Gigabit NAS (running CoreOS)

(2016-11-21)

tl;dr: I upgraded from a qnap TS-119P to a custom HTPC-like network storage solution. This article outlines what my original reasoning was for the qnap TS-119P, what I learnt, and with what solution precisely I replaced the qnap.

A little over two years ago, I gave a (German) presentation about my network storage setup (see video or slides). Given that video isn’t a great consumption format when you’re pressed on time, and given that a number of my readers might not speak German, I’ll recap the most important points:

  • I reduced the scope of the setup to storing daily backups and providing media files via CIFS.
    I have come to prefer numerous smaller setups over one gigantic setup which offers everything (think a Turris Omnia acting as a router, mail server, network storage, etc.). Smaller setups can be debugged, upgraded or rebuilt in less time. Time-boxing activities has become very important to me as I work full time: if I can’t imagine finishing the activity within 1 or 2 hours, I usually don’t get started on it at all unless I’m on vacation.
  • Requirements: FOSS, relatively cheap, relatively low power usage, relatively high redundancy level.
    I’m looking not to spend a large amount of money on hardware. Whenever I do spend a lot, I feel pressured to get the most out of my purchase and use the hardware for many years. However, I find it more satisfying to be able to upgrade more frequently — just like the update this article is describing :).

• [Problem requirements] According to the article on the gigabit NAS, which device did the custom HTPC-like network storage solution replace?

• [Material provided]
Simulation summary

crystal & system & method & remark & result \\
\hline
amorphous phase of In-Ga-Zn-O with 1:1:2 cation stoichiometry & Ga atom (bonded to 4 O; 3.26 Å from the defect) at interstitial H (charge -1; as H on metal; nearest metals Zn at 1.8 Å, In at 1.9 Å, Zn at 2.9 Å, Ga at 3.0 Å and Zn at 3.2 Å) & LAK on r²SCAN geometries & such values missed their lab check; a learned potential made the glass; usually not the lowest form at this charge & ⁷¹Ga quadrupole coupling constant (C_Q) 11.3 MHz \\
low-density a-InGaZnO$_4$ (ρ = 5.24 g/cm³) & Ga atom (bonded to 4 O; 3.82 Å from the defect) at interstitial H (charge -1; as H on metal; nearest metals Ga at 1.6 Å, Zn at 1.8 Å, Ga at 3.0 Å, Zn at 3.2 Å and Ga at 3.3 Å) & r²SCAN & such values missed their lab check; a learned potential made the glass; usually not the lowest form at this charge & ⁷¹Ga quadrupole coupling constant (C_Q) 9.9 MHz; EFG tensor asymmetry 0.25 \\
amorphous In-Ga-Zn oxide (In:Ga:Zn = 1:4:1) & Ga atom (neighbours O at 1.84, 1.85 and 1.87 Å; H at 1.55 Å; nearest metal Zn at 2.94 Å; 1.55 Å from the defect) at interstitial H (charge -1; as H on metal; nearest metals Ga at 1.5 Å, Zn at 1.7 Å, Ga at 2.9 Å, Ga at 3.3 Å and Ga at 3.4 Å) & r²SCAN & such values missed their lab check; a learned potential made the glass; usually not the lowest form at this charge; the sign means little, as η is near 1 & ⁷¹Ga quadrupole coupling constant (C_Q) 10.5 MHz; EFG tensor asymmetry 0.94 \\
amorphous phase of In-Ga-Zn-O with 1:3:2 cation stoichiometry & Ga atom (bonded to 4 O; 3.06 Å from the defect) at an O vacancy holding two H (charge 0; as two H on metals; the missing O was bonded to 2 In and 1 Ga; nearest metals In at 1.8 Å, Ga at 1.8 Å, In at 2.3 Å, Ga at 3.1 Å and Ga at 3.2 Å) & LAK on r²SCAN geometries & such values missed their lab check; a learned potential made the glass & ⁷¹Ga quadrupole coupling constant (C_Q) 12.6 MHz \\
amorphous phase of In-Ga-Zn-O with 2:2:1 cation stoichiometry & Ga atom (bonded to 4 O at 1.82 to 1.88 Å), no defects, quench #2 & HSE06 on r²SCAN geometries & such values missed their lab check; a learned potential made the glass & ⁷¹Ga quadrupole coupling constant (C_Q) -14.3 MHz \\
amorphous Ga2O3 & Ga atom (bonded to 5 O; 3.33 Å from the defect) at an O vacancy holding two H (charge +2; as one H on metal and a hydroxyl; the missing O was bonded to 3 Ga; nearest metals Ga at 1.8 Å, Ga at 1.8 Å, Ga at 2.6 Å, Ga at 3.1 Å and Ga at 3.5 Å) & r²SCAN & such values missed their lab check; a learned potential made the glass & ⁷¹Ga quadrupole coupling constant (C_Q) -20.1 MHz; EFG tensor asymmetry 0.34 \\
amorphous In-Ga oxide (In:Ga = 1:2) & Ga atom (bonded to 4 O; to 6 O without the defect; 2.32 Å from the defect) at an O vacancy (charge 0; the missing O was bonded to 4 Ga; nearest metals Ga at 1.8 Å, Ga at 2.1 Å, Ga at 2.3 Å, Ga at 2.3 Å and Ga at 3.2 Å) & LAK on r²SCAN geometries & such values missed their lab check; a learned potential made the glass & ⁷¹Ga quadrupole coupling constant (C_Q) 28.0 MHz \\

Calculated properties

CaRh₃Ge₂ (Imma, orthorhombic), neutral Ca vacancy, Ca-rich by DFT (r2SCAN) -> defect formation energy 4.06 eV
LiIn₅Se₈ (F4̄3m, cubic), neutral Li vacancy, Li-rich by r²SCAN+rVV10 -> defect formation energy 3.40 eV
In2Si2O5 (Fm-3m), neutral In vacancy, In-rich by DFT (r2SCAN) -> defect formation energy 1.06 eV
CaGaN (P4/nmm, tetragonal), neutral Ga vacancy, Ga-rich by DFT (r2SCAN) -> defect formation energy 2.68 eV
DFT results

- CsCl-type MgPd (space group Pm-3m): PBE (remark: doubtful) average electron speed at the Fermi level 6.189 10⁵ m/s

First-principles data

| Formula | Space group | System | Theory | Computed band gap [eV] |
|---|---|---|---|---|
| rhombohedral Ga8 Pt6 Si1 | R-3, no. 148 | (10-11) surface plane, 11.7 Å film | r2SCAN+SOC | 0.0 |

• [Exercise solution] A qnap TS-119P.